$500 Million Tim Hortons Class Action – A Warning for Franchisors Administrating Ad Funds

Written by on August 28, 2017.

Tim Hortons is the largest franchise system in Canada by number of franchised locations, operating with approximately 3,500 units nationally. Accordingly, any legal action relating to the business makes waves in the franchise community and serves as a warning to other franchisors.

On June 19, 2017, an Ontario-based Tim Hortons franchisee filed a $500 million class action lawsuit (the “Claim”) against its franchisor, its franchisor’s parent, the company that distributes its advertising fund, and four executives related to the companies. A copy of the issued Statement of Claim can be found at this link.
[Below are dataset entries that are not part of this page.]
DFT results

We ran DFT (r2SCAN) on MgCdTe2 (space group P-4m2) and found that its lattice thermal conductivity along the most conductive direction at 300 K (BTE, r2SCAN) is 6.25 W/(m K). When monoclinic Zn$_{3}$Se$_{2}$S (space group Cc) is calculated with r2SCAN with the gap of HSE06, with independent particles, the n$_{max}$ at 532 nm is 2.60. When cobalt ludwigite (Co$_{3}$O$_{2}$(BO$_{3}$)) is calculated with hybrid DFT (HSE06), the average volume per atom is 9.1 Å³ per atom. In experiments on Co3O2(BO3) (Pbam), the volume is 9.17 Å³/atom (diffraction). We ran hybrid DFT (HSE06) on triclinic Nb$_{2}$Te$_{4}$O$_{13}$ (space group P$\bar{1}$) and found that its calculated bandgap energy is 3.86 eV.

First-principles data

trigonal Lu3PBi2 [P-3m1, #164] by DFT-r2SCAN → calculated bandgap 0.00 eV
BaSrZrS4 [P21/m] by DFT-HSE06 → calculated bandgap 3.33 eV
Computed values

When PtMg₂ (space group #225) is calculated with PBE, the lattice parameter a is 6.278 Å.

We ran PET-OMat-S (machine-learned potential) on HFeSe₂ (space group #58) and found that its bulk elastic modulus is 108 GPa.

We ran PBEsol on the (110) surface of zinc-blende GaAs (space group F-43m) (6.0 Å film) and found that its nearest-neighbor distance averaged over all atoms is 2.457 Å, its slab thickness between the outermost nuclei is 4.502 Å and its minimum nearest-neighbour distance is 2.444 Å.

When YAl₅N₆ (space group #10) is calculated with PET-MAD-S 1.6+D3(BJ) (machine-learned potential), the formation energy is -1.47 eV/atom.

DFT results

compound, symmetry, system, lab value, functional, remark, result
Al2Ga3In3P8, P3m1, -, -, PET-OMat-S (machine-learned potential), -, volume 23 Å³/atom
GeSSe, -, sheet, -, PBE, doubtful: the smearing may have much effect on the result, mean in-plane Young's modulus of the sheet 54.57 N/m
ScAl3O6, P-3m1, "-3% biaxial strain in the (0001) plane, other dimensions held", -, PBEsol, -, lowest optical phonon at the zone centre (negative if imaginary) 142.2 cm⁻¹; mean electronic relative permittivity 3.650; long-wavelength refractive index (mean over directions) 1.910; birefringence (extraordinary less ordinary index) -0.076
β-zirconium monosilicide, -, -, -, PBEsol, -, bulk modulus 152 GPa
ordered Ge2.5Si0.5N4, I-4, under biaxial strain of +1.5% in the (001) plane, -, PBE, doubtful, energy relative to the unstrained cell 4.284 meV/atom
3C-SiC, F-43m, -1.5% biaxial strain in the (110) plane, -, GFN1-xTB (tight binding), -, "energy relative to the unstrained cell 7.502 meV/atom; mean in-plane stress, positive in tension -7.247 GPa"
Ag2CdTl, Pmm2, -, -, PET-MAD-S 1.6 (machine-learned potential), -, formation energy 0.1 eV/atom
Ba3Hf2O9Zr, P4/mmm, -, -, SevenNet-l3i5 (machine-learned potential), -, volume 15 Å³/atom
cubic CsCdCl3, Pm-3m, -, CsCdCl3 (P63/mmc): optical gap 4.75 eV (optical absorption), HSE06@PBE, -, computed smallest direct gap 3.735 eV
MgO2Sn, P4/nmm, -, -, rev-vdW-DF2, -, density 4.173 g/cm³; mean distance to the nearest neighbour 2.125 Å; lattice constant a 3.941 Å; lattice constant c 8.968 Å; mean distance from the Mg site to its 4 nearest neighbours 1.976 Å
MgZnO2, Ima2, -, -, rigid-ion Morse (force field), -, volume 12 Å³/atom
ordered In0.6Al0.4Sb, C2, fixed Ga3Al2Sb5 cell, -, PBE, -, mean electron effective mass 0.06 m_e
Co3Ta, P63/mmc, external pressure of 5 GPa, -, PBEsol, -, computed band gap 0.0 eV
KMgH3, Pm-3m, "+1.5% biaxial strain in the (001) plane, other dimensions held", -, PBEsol, -, lowest optical phonon at the zone centre (negative if imaginary) 180.6 cm⁻¹
MgNiZn, Imma, uniaxial [100] strain of -2.25%, -, PBEsol, -, "density of states within about 0.2 eV of the Fermi level 0.427 states/eV per atom; energy relative to the unstrained cell 3.547 meV/atom; uniaxial stress, positive in tension -3.589 GPa"
Ga2GeS4, I-4m2, -, -, LDA, -, volume 18 Å³/atom
tungsten disulphide, P21/c, -, -, GFN1-xTB (tight binding), -, density of states within about 0.4 eV of the Fermi level 0.234 states/eV per atom; energy relative to the P42/mnm structure -114.0 meV/atom
C2Se2Zn, Pc, under biaxial strain of +1.2% in the (010) plane, -, PBEsol, -, computed band gap 0.0 eV
Cd2MgSeTe2, P3m1, uniaxial [1-100] strain of -1.6%, -, BLYP, -, "energy relative to the unstrained cell 1.156 meV/atom; uniaxial stress, positive in tension -0.630 GPa"
Cd2MgS3, P3m1, -, -, GLLB-SC, -, hole mass (harmonic mean over directions) 0.525 m_e
Ru5CuAl6, Cmmm, -3.6% uniaxial strain along [001], -, PBE, -, density of states within about 0.4 eV of the Fermi level 0.491 states/eV per atom
D019 Ti3Ga, P63/mmc, -1.5% biaxial strain in the (0001) plane, -, r²SCAN, -, lowest optical phonon at the zone centre (negative if imaginary) 147.1 cm⁻¹
SnGe5, Imm2, +2.4% biaxial strain in the (100) plane, -, rev-vdW-DF2, -, volume 27 Å³/atom
CNbV, P3m1, under biaxial strain of +3% in the (11-20) plane, -, PBEsol, -, "density of states within about 0.2 eV of the Fermi level 0.552 states/eV per atom; energy relative to the unstrained cell 29.55 meV/atom; mean in-plane stress, positive in tension 12.49 GPa"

Prior to the December 2014 acquisition of the franchisor’s parent by Restaurant Brands International (“RBI”), the Plaintiff states that the relationship between the franchisor and franchisees was solid. Upon acquisition by RBI, however, the new franchisor parent began to make a number of changes in order to increase profitability.

The most substantial assertion in the Claim is the allegation that the Franchisor, in an attempt to extract more money from the franchise system, administered the Ad Fund from December 2014 to present in ways that it historically had not. According to the Claim, operational and administrative expenses not traditionally charged to the Ad Fund were charged to it and the Advisory Board, including a marketing subcommittee made up of franchisee representatives, ceased to be consulted in any meaningful way.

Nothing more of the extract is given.